ACFO believes that virtually every diesel company car will be hit with the increase in BIK announced in the budget.
John Pryor (pictured), chairman of the fleet representative body, said: “The Government’s decision to increase the diesel company car benefit-in-kind supplement from 3% to 4% for all diesel cars that are not certified to the RDE2 standard is grossly unfair.”
The supplement will apply to cars registered on or after 1 January, 1998, which do not have a registered NOx emissions value. It will also apply to models registered on or after 1 January 1998, which have a registered NOx emissions value, which exceeds the RDE2 standard.
“It is virtually certain that every diesel company car will be impacted,” said Pryor. “Fleet decision-makers must make their company car drivers aware that this additional tax charge will apply from 6 April, 2018.
“Fleets and drivers choose to operate diesel company cars because they are efficient, particularly for when clocking up high annual mileages. To penalise such a business-led decision is grossly unfair.”
With already announced company car benefit-in-kind tax rates rising year-on-year, the one percentage point diesel supplement increase further slices away at the value of company cars to both employers and employees, explained Pryor.
He continued: “Employees particularly may think that it is not worth having a company car and may opt for a cash allowance.
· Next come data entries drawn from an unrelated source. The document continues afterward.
{"formula": "Br₃Cs₂I₃Mg₂", "sg": "Pm", "xc": "GGA-PBEsol", "ΔHf [eV/atom]": -1.63}
{"formula": "(101̄0) beta-AsPd₂ surface", "case": "17.3 Å film", "xc": "PET-MAD-S 1.6 (machine-learned potential)", "surface energy σ [J/m²]": 0.96}
{"formula": "SrPd₂As₂ (strontium palladium arsenide)", "sg": "I4/mmm", "xc": "PBE+rVV10L", "remark": "doubtful: it includes the strain energy of another functional's geometry", "ΔHf [eV/atom]": -0.76}
{"formula": "GeN₈Sn₅", "sg": "F4̄3m", "case": "neutral Ge antisite on the Sn site (GeSn) (4-fold site), 28-atom cell", "xc": "HSE06@PBE", "theoretical max. energy gap near EF [eV]": 1.416, "theoretical energy of the lowest unoccupied state relative to the highest occupied state [eV]": 1.416}
{"formula": "Ge₂Pd₆Si", "sg": "P6̄", "xc": "MACE-MPA-0 (machine-learned potential)", "VRH shear modulus G [GPa]": 41.82, "polycrystalline Young's modulus (Hill) [GPa]": 114.6, "maximum zone-centre vibrational frequency of the computational cell [cm^-1]": 300.9, "alloy formation enthalpy from the P6̄2m parent compounds Pd₂Si and Pd₂Ge [meV atom⁻¹]": 5.317}
{"formula": "Pb3SnO4", "sg": "Pm", "case": "sheet, 1 layer", "xc": "vdW-DF-C09", "remark": "doubtful", "CBM depth below vacuum [eV]": 2.56}
{"formula": "rock-salt CsCl", "sg": "Fm-3m", "case": "(001) surface, 7.1 Å film", "xc": "r²SCAN", "surface energy σ [J/m²]": 0.11}
{"formula": "C₂PbSi", "sg": "P4̄m2", "case": "Ge at the Si position (GeSi), 1 in 8", "xc": "HSE06@PBE", "theoretical max. energy gap near EF [eV]": 1.669, "theoretical energy of the lowest unoccupied state relative to the highest occupied state [eV]": 1.669}
{"formula": "ZrBr (zirconium bromide)", "sg": "R3̄m", "case": "2D sheet, 1 layer", "xc": "rev-vdW-DF2", "remark": "doubtful", "electron work function [eV]": 3.71}
{"formula": "(110) thortveitite-type Cd₂O₇V₂ surface", "case": "16.6 Å film", "xc": "B3LYP", "CBM depth below vacuum [eV]": 4.05}
{"formula": "stannite-type Cu₂HgS₄Sn", "case": "neutral Sn-site vacancy (VSn), 32-atom cell, from the pure elements", "xc": "SCAN", "remark": "doubtful: it includes the strain energy of another functional's geometry", "defect formation energy [eV]": 3.60}
{"formula": "TiAs (titanium arsenide)", "sg": "P6₃/mmc", "case": "Pb at the As position (PbAs) (site 2 of 2), 1 in 16", "xc": "GGA-PBE", "average DOS within approximately ±0.4 eV of the Fermi level [states/eV per atom]": 0.575}
{"formula": "(112̄0) AsBrCrCu surface", "sg": "R3m", "case": "7.4 Å film", "xc": "GGA-PBE", "magnetic moment per atom [μB per atom]": 0.75}
{"formula": "I₂SSb₂Se", "sg": "Pmc2₁", "xc": "PBE+D3(BJ)", "ΔHf [eV/atom]": -0.52}
{"formula": "Ge₂SiSn", "sg": "Pmm2", "case": "neutral Li interstitial (Liᵢ), 32-atom cell", "xc": "GGA-PBE", "theoretical energy of the lowest unoccupied state relative to the highest occupied state [eV]": 0.000}
{"formula": "InGaSb₂ (indium gallium antimonide)", "sg": "P3m1", "case": "(112̄0) facet, 4.5 Å film", "xc": "PET-OMAD-S (machine-learned potential)", "surface energy σ [J/m²]": 0.38}
{"formula": "(112̄0) AlAsBiGa surface", "sg": "R3m", "case": "12.6 Å film", "xc": "DFT-LDA", "ionisation energy [eV]": 4.61}
{"formula": "As₄Cd₂SbTa", "sg": "Pmm2", "case": "Si at the As position (SiAs) (next to 2 Cd and 2 Sb), 1 in 16", "xc": "rev-vdW-DF2", "remark": "doubtful: it includes the strain energy of another functional's geometry", "ΔE_sub [eV]": 0.60}
{"formula": "K₃ZnH₅ (potassium zinc hydride)", "sg": "I4/mcm", "xc": "GGA-PBEsol", "theoretical max. energy gap near EF [eV]": 3.518, "theoretical energy of the lowest unoccupied state relative to the highest occupied state [eV]": 3.518}
{"formula": "SbPO4", "sg": "P21/m", "xc": "PBE+D3(BJ)", "mean atomic volume [Å^3/atom]": 13.7}
{"formula": "ScAl2In3N6", "sg": "C2/m", "case": "(010) surface, 9.4 Å film", "xc": "GGA-PBEsol", "surface energy σ [J/m²]": 2.22}
{"formula": "Ge2N2O", "sg": "Cmc21", "xc": "GGA-PBEsol", "electron band mass [m₀]": 0.32}
{"formula": "Ti2CO2", "sg": "I-4m2", "case": "(100) surface, 8.2 Å film", "xc": "GGA-PBEsol", "ionisation energy [eV]": 4.07}
{"formula": "Al₅InSe₃Te₃", "case": "2D sheet", "xc": "GGA-PBEsol", "mixing enthalpy ΔH_mix with respect to In₂TeSe and Al₂TeSe in the same 2D structure [meV atom⁻¹]": 5.824}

“By ‘doing their own thing’ it may well be that those employees choose an older, more polluting vehicle than the company car they may otherwise have been entitled to, which then damages the government’s bid to improve air quality.
Company car benefit-in-kind tax
Pryor said: “Fleets, company car drivers and businesses need a clear understanding of what will happen to company car benefit-in-kind tax rates from April 2020, when the switch to a Worldwide harmonised Light vehicles Test Procedure (WLTP)-based regime will take place.
“ACFO does not want to see huge increases in company car tax bills as a result of the change, otherwise it will be a further nail in the coffin of company car demand with employees opting to take cash.
“Once again, ACFO is concerned that company cars could be seen as a government cash cow. Company cars are typically amongst the most efficient in terms of emissions in the UK, but the Government appears to be targeting these vehicles while doing little to remove older, polluting vehicles from the UK’s roads.
Business mobility or Mobility-as-a-Service (MaaS) is being much talked about across the corporate sector.
ACFO says it is therefore pleased that the Government has seen fit to introduce a railcard for people aged 26-30. “Cutting rail fares by a third for ‘millennials’ will give them access to cheaper tickets, which will further encourage companies to look at travel alternatives to the traditional car,” said Pryor.